## WHAT THE TASK ASKS
Take every line from the records below that includes the word "GPAW".

[Saved entries]
Relaxed structures: In3PAsSb

In In3PAsSb, every In atom was replaced by Al or Ga. Each began in the structure of In3PAsSb, and the atoms and the lattice relaxed within its symmetry.

In3PAsSb (P3m1), relaxed in PBE+D3 (CP2K):
{"group": "P3m1", "cell": {"a": 4.404, "c": 10.81}, "sites": [["As", "1c", "2/3", "1/3", 0.6758], ["In", "1a", 0, 0, 0.2298], ["In", "1b", "1/3", "2/3", 0.596], ["In", "1c", "2/3", "1/3", 0.923], ["P", "1a", 0, 0, 0.9923], ["Sb", "1b", "1/3", "2/3", 0.333]]}

Al3PAsSb (P3m1), relaxed in PBEsol (VASP):
{"group": "P3m1", "cell": {"a": 4.076, "c": 10.029}, "sites": [["Al", "1a", 0, 0, 0.2275], ["Al", "1b", "1/3", "2/3", 0.5981], ["Al", "1c", "2/3", "1/3", 0.9227], ["As", "1c", "2/3", "1/3", 0.6769], ["P", "1a", 0, 0, 0.9912], ["Sb", "1b", "1/3", "2/3", 0.3336]]}

Al3PAsSb (P3m1), relaxed in PBE+D3 (CP2K):
{"group": "P3m1", "cell": {"a": 4.092, "c": 10.06}, "sites": [["Al", "1a", 0, 0, 0.2278], ["Al", "1b", "1/3", "2/3", 0.5978], ["Al", "1c", "2/3", "1/3", 0.9229], ["As", "1c", "2/3", "1/3", 0.677], ["P", "1a", 0, 0, 0.9918], ["Sb", "1b", "1/3", "2/3", 0.3328]]}

Ga3PAsSb (P3m1), relaxed in PBEsol (VASP):
{"group": "P3m1", "cell": {"a": 4.058, "c": 9.964}, "sites": [["As", "1c", "2/3", "1/3", 0.6764], ["Ga", "1a", 0, 0, 0.2285], ["Ga", "1b", "1/3", "2/3", 0.5967], ["Ga", "1c", "2/3", "1/3", 0.9233], ["P", "1a", 0, 0, 0.9931], ["Sb", "1b", "1/3", "2/3", 0.332]]}

Ga3PAsSb (P3m1), relaxed in PBE (GPAW):
{"group": "P3m1", "cell": {"a": 4.132, "c": 10.139}, "sites": [["As", "1c", "2/3", "1/3", 0.6759], ["Ga", "1a", 0, 0, 0.2303], ["Ga", "1b", "1/3", "2/3", 0.5957], ["Ga", "1c", "2/3", "1/3", 0.9228], ["P", "1a", 0, 0, 0.9937], ["Sb", "1b", "1/3", "2/3", 0.3317]]}

Ga3PAsSb (P3m1), relaxed in r2SCAN (VASP):
{"group": "P3m1", "cell": {"a": 4.067, "c": 9.988}, "sites": [["As", "1c", "2/3", "1/3", 0.6762], ["Ga", "1a", 0, 0, 0.2295], ["Ga", "1b", "1/3", "2/3", 0.5962], ["Ga", "1c", "2/3", "1/3", 0.9227], ["P", "1a", 0, 0, 0.9938], ["Sb", "1b", "1/3", "2/3", 0.3316]]}

Ga3PAsSb (P3m1), relaxed in PBE+D3 (CP2K):
{"group": "P3m1", "cell": {"a": 4.105, "c": 10.06}, "sites": [["As", "1c", "2/3", "1/3", 0.6762], ["Ga", "1a", 0, 0, 0.2291], ["Ga", "1b", "1/3", "2/3", 0.5967], ["Ga", "1c", "2/3", "1/3", 0.9233], ["P", "1a", 0, 0, 0.9932], ["Sb", "1b", "1/3", "2/3", 0.3315]]}

Ga3PAsSb (P3m1), held on the lattice of In3PAsSb, relaxed in PBEsol (VASP):
{"group": "P3m1", "cell": {"a": 4.355, "c": 10.705}, "sites": [["As", "1c", "2/3", "1/3", 0.6768], ["Ga", "1a", 0, 0, 0.2285], ["Ga", "1b", "1/3", "2/3", 0.5971], ["Ga", "1c", "2/3", "1/3", 0.9234], ["P", "1a", 0, 0, 0.9966], ["Sb", "1b", "1/3", "2/3", 0.3277]]}

Ga3PAsSb (P3m1), held on the lattice of In3PAsSb, relaxed in PBE (GPAW):
{"group": "P3m1", "cell": {"a": 4.412, "c": 10.841}, "sites": [["As", "1c", "2/3", "1/3", 0.6765], ["Ga", "1a", 0, 0, 0.2292], ["Ga", "1b", "1/3", "2/3", 0.5968], ["Ga", "1c", "2/3", "1/3", 0.9232], ["P", "1a", 0, 0, 0.9965], ["Sb", "1b", "1/3", "2/3", 0.3278]]}

Ga3PAsSb (P3m1), held on the lattice of In3PAsSb, relaxed in r2SCAN (VASP):
{"group": "P3m1", "cell": {"a": 4.375, "c": 10.755}, "sites": [["As", "1c", "2/3", "1/3", 0.6771], ["Ga", "1a", 0, 0, 0.23], ["Ga", "1b", "1/3", "2/3", 0.596], ["Ga", "1c", "2/3", "1/3", 0.9224], ["P", "1a", 0, 0, 0.9976], ["Sb", "1b", "1/3", "2/3", 0.3268]]}

Ga3PAsSb (P3m1), held on the lattice of In3PAsSb, relaxed in PBE+D3 (CP2K):
{"group": "P3m1", "cell": {"a": 4.404, "c": 10.81}, "sites": [["As", "1c", "2/3", "1/3", 0.6767], ["Ga", "1a", 0, 0, 0.2283], ["Ga", "1b", "1/3", "2/3", 0.5975], ["Ga", "1c", "2/3", "1/3", 0.9227], ["P", "1a", 0, 0, 0.9965], ["Sb", "1b", "1/3", "2/3", 0.3283]]}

## RESPONSE TO THIS TASK
Ga3PAsSb (P3m1), relaxed in PBE (GPAW):
Ga3PAsSb (P3m1), held on the lattice of In3PAsSb, relaxed in PBE (GPAW):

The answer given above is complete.